What You Need to Know About the GDPR Jan 17, 2018Views: 381
On 25 May 2018 the General Data Protection Regulation (GDPR) comes into force. It is designed to give tighter security to personal information. Data controllers and data processers are responsible for ensuring personal data is held securely. For organisations that breach the GDPR the fines are potentially huge – potentially running into millions of pounds – a fine of up to £10 million or 2% of turnover. The data controller carries the heaviest burden whilst data processors need to ensure that data is held confidentially and compliantly and security problems are addressed. The government has announced an intention to actively police this law.
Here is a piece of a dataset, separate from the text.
Simulation summary

amorphous WO3 slab model of tungsten native oxide with 4.1 OH/nm² relative to an amorphous SiO2 slab with 4.1 OH/nm², initial uptake of (cyclopentadienyl)trimethoxohafnium with no inhibitor, P_prec = 10 Pa | transition-state theory on HSE06-D3(BJ)//r2SCAN+rVV10 (no better than guessing on published processes) (remark: r2SCAN+rVV10 missed its lab check on sticking probabilities; first steps on ideal surfaces, not a film's selectivity; one patch of a glass that a learned potential made; the slab has a lower form; this approach missed its lab check on selectivity; uptake on oxidised W may be too high) | log10 of the uptake rate on oxidised W over that on SiO2 (150 °C): 0.0 | log10 of the uptake rate on oxidised W over that on SiO2 (250 °C): 0.0 | log10 of the uptake rate on oxidised W over that on SiO2 (350 °C): 0.4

There are six processing principles – lawfulness, purpose limitation, data minimisation, accuracy, storage limitation, integrity/confidentiality.
So what an organisation do to prepare for this onerous responsibility?
The first step would be to undertake a data protection audit. Depending on the size of the organisation it might be a good idea to create a project team from across different departments. For smaller organisations a team of at least two is ideal. The audit will then need to identify the data that is collected along with the purpose, identify the legal basis you are seeking to rely on, review data collection, storage, retrieval and record keeping, review service providers and data processors (including third party outsourced partners) and analyse risk from any compliance gaps. The organisation should then update or implement relevant policies such as data protection, recruitment, IT, disciplinary, whistleblowing, data subject access requests and privacy notices.
As many private sector organisations may not currently have a privacy notice in place it is essential to develop one that give information to employees and customers on what and how their data will be processed. The privacy notice needs to also detail their rights and obligations clearly identify the Data Controller (usually the CEO) and what to do in the event of discovering a data protection breach. A detailed privacy notice could be issued along with an employment contract or become part of a staff handbook for employees.
Given the seriousness of this forthcoming law and the implications for non-compliance, it might be a good idea to implement training in the GDPR across the workforce.